> [STUDY QUESTIONS]:
• 1. According to the news report on the early retirement of defence ministry officers, how many members of the Indian Ordnance Factories Service will retire early?
• 2. Using the news report on the early retirement of defence ministry officers, explain in one to three sentences why the Ordnance Factory Board has been criticized by audit bodies and the military.

> [EXCERPT]:
- - -

The defence ministry has forcibly retired a set of bureaucrats for non-performance, after a detailed screening process found them unfit to continue in government service. The strong step — the first to be taken at such a scale by the ministry — will see 13 babus from the Indian Ordnance Factories Service (IOFS) retire early.

The ministry said that the government officers have been retired “in public interest due to their overall unsatisfactory performance”. The retirement is part of a larger government policy to cut the flab and punish officers found unfit for duty to open up vacancies for younger staff.

While there were instances in the past, of junior level bureaucrats and officials getting compulsory retirement, this is for the first time that the government has effected a mass retirement of Group-A service officers, who were selected through a rigorous central screening process is unusual.

The Ordnance Factory Board, which still makes most of the ammunition being used by the armed forces, has come under criticism by audit bodies as well as the military for non-performance, inferior quality of production and repeated failure to meet timelines. The IOFS service leads the 39 ordnance factories that employ close to one lakh employees across the nation.

- - -

> [ENTRIES SUPPLIED]:
Task: estimate the ML-hybrid DFT (HSE06) result for C₂₈H₄₆Pa₂N₄ (P1̄).
Answer: estimated band gap 3.0 eV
CaAu2Ga5 (space group Pmm2) by ML-r2SCAN => calculated density 8.42 g/cm3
Al4 Mn6 Pd2 Sc1 in Cmmm / ML-r2SCAN / elastic anisotropy (universal index): 1.0
DyCrB4 in Pbam / ML-r2SCAN / elastic anisotropy (universal index): 0.09
Ag2 Ir1 Sn1 Y4 Zn4 in P3m1 / ML-r2SCAN / elastic anisotropy (universal index): 0.3
As1 Ba1 in Pbca / ML-r²SCAN+rVV10 / elastic anisotropy (universal index): 0.4
As1 Au1 Ca1 in P4/nmm / ML-r²SCAN+rVV10 / elastic anisotropy (universal index): 0.9
Al1 Rh6 V1 in P4/mmm / ML-r2SCAN / elastic anisotropy (universal index): 0.6
Tl3Bi3US8 in R-3m / ML-r2SCAN / elastic anisotropy (universal index): 0.6
BaNd2O4 in Pnma / ML-r2SCAN / elastic anisotropy (universal index): 0.15
Co9 Hf2 Li6 Y1 in P6̄2m / ML-r2SCAN / elastic anisotropy (universal index): 0.8
Mg3 Sr6 Ta5 Zn2 in P4/mmm / ML-r2SCAN / elastic anisotropy (universal index): 1.1
Au1 Li1 Mg2 Pd2 in Ama2 / ML-r2SCAN / elastic anisotropy (universal index): 1.0
Zr10NbSb5 in I422 / ML-r2SCAN / elastic anisotropy (universal index): 0.5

compound; symmetry; case; theory; surface energy [J/m²]
Mg₂Ag₃Zn; Cmmm; (310) facet; ML-DFT (r2SCAN); 0.98
Sc3Ga3MoWO12; Ia-3; (111) surface; ML-DFT (r2SCAN); 1.26
Ga₄SnO₇; Pmn2₁; (100) facet; ML-DFT (r2SCAN); 0.81
La₃CoBi; I4/mcm; (301) facet; ML-DFT (r2SCAN); 0.71
thallium chloride (TlCl); P4/nmm; (110) facet; ML-r2SCAN+rVV10; 0.25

- - -

> [SOLUTIONS FOR EACH TASK]:
• 1. 13

• 2. The Ordnance Factory Board has been criticized for non-performance, for the inferior quality of its production and for repeatedly failing to meet timelines.